**Task objective**
According to the text on special model terms in gamlss2, in which function must any special model term constructor be registered?

Special Model Terms

In order to add any new machine learning type algorithm in gamlss2 you need to define three special functions:

Here we demonstrate how this can be done using the local polynomial smoothing function loess() in R, Cleveland, Grosse, and Shyu (1993).

Note that any regression type machine learning function is R can be easily incorporated in gamlss2 especially if there is a prior weights argument in the function. loess() has the argument weights for prior weights so it can be incorporated easily.

1 The special model term constructor

Any special model term constructor must be registered in the fake_formula() function. If not yet registered, the user can provide a new special name in the specials argument of fake_formula(). Another option is to use the special model term constructor name ‘“user”’, which is already part of the special names list in fake_formula().

**Given data**
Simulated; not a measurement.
{"formula": "Rb2Mg(SeO4)2·6H2O", "space_group": "P2_1/c", "property": "band gap under pressure", "method": {"name": "r²SCAN, from cells of slightly less and more volume with the shape and atoms relaxed, at 0 K", "program": "dft", "known_error": "In our tests of r²SCAN on nine mostly stiff crystals without moments, the gap's dE/d ln V was on average 1.0 eV from the measured one and its dE/dP 7 meV per GPa, though a soft crystal's error per GPa can be many times that."}, "notes": ["The remaining notes are on the crystal's structure and ground state.", "The gap in r²SCAN is typically 20 to 30% too narrow, by our tests."], "values": {"gap_slope_with_pressure_meV_per_GPa": 83.2, "gap_slope_with_log_volume_eV": -2.09, "least_direct_gap_slope_with_log_volume_eV": -2.22, "hydrostatic_bulk_modulus_GPa": 25.1}, "structure": {"cell": {"a": 6.347, "b": 12.575, "c": 9.351, "beta": 104.96}, "sites": [["Rb", "4e", 0.3382, 0.1559, 0.6321], ["Mg", "2a", 0, 0, 0], ["H", "4e", -0.0057, 0.184, 0.8534], ["H", "4e", 0.0738, 0.5949, 0.7664], ["H", "4e", 0.0926, 0.1256, 0.24], ["H", "4e", 0.3152, 0.0885, 0.209], ["H", "4e", 0.3295, 0.6383, 0.5259], ["H", "4e", 0.3375, 0.5574, 0.401], ["Se", "4e", 0.2722, 0.6374, 0.0956], ["O", "4e", 0.0195, 0.109, 0.8336], ["O", "4e", 0.0407, 0.6801, 0.1258], ["O", "4e", 0.1631, 0.1079, 0.1615], ["O", "4e", 0.2258, 0.5677, 0.9423], ["O", "4e", 0.2889, 0.5655, 0.4919], ["O", "4e", 0.403, 0.5607, 0.2335], ["O", "4e", 0.4312, 0.7396, 0.0868]], "relaxed_in": "r²SCAN", "starting_structure": "a calculated one from the Materials Project"}, "ground_state": {"method": "r²SCAN", "program": "dft", "energy_above_hull_meV_per_atom": 0, "band_gap_eV": 4.94, "magnetic_order": "none"}, "notes_on_the_results": {"notes": ["With 2% less and more volume (steps of 0.02 in ln V), and the shape and atoms relaxed, the pressure changes by +0.53 and −0.47 GPa, which is a bulk modulus of 25.1 GPa. Each 1% of volume changes a by 0.38%, b by 0.34% and c by 0.26%, and the angles too.", "The r²SCAN gap changes by +42 meV when squeezed and by −42 meV when stretched, so dE/d ln V is −2.09 eV and dE/dP is 83.2 meV per GPa.", "The least direct gap changes by +45 meV when squeezed and by −44 meV when stretched, so its dE/d ln V is −2.22 eV and its dE/dP is 88.4 meV per GPa."]}, "run_times": {"this_property": ["r²SCAN relaxation in a fixed cell, 9 runs (62 atoms, 63 k-points): from 38 s (2 steps) to 3.0 min (6 steps) on 16 vCPUs (Intel Xeon), summing to 13 min.", "r²SCAN single point with band energies, 3 runs (62 atoms, 12 k-points, bands at 34 k-points): 23 to 31 s each on 16 vCPUs (Intel Xeon), summing to 80 s.", "Together these used 3.8 vCPU-hours."]}}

**Solved exercise**
The fake_formula() function.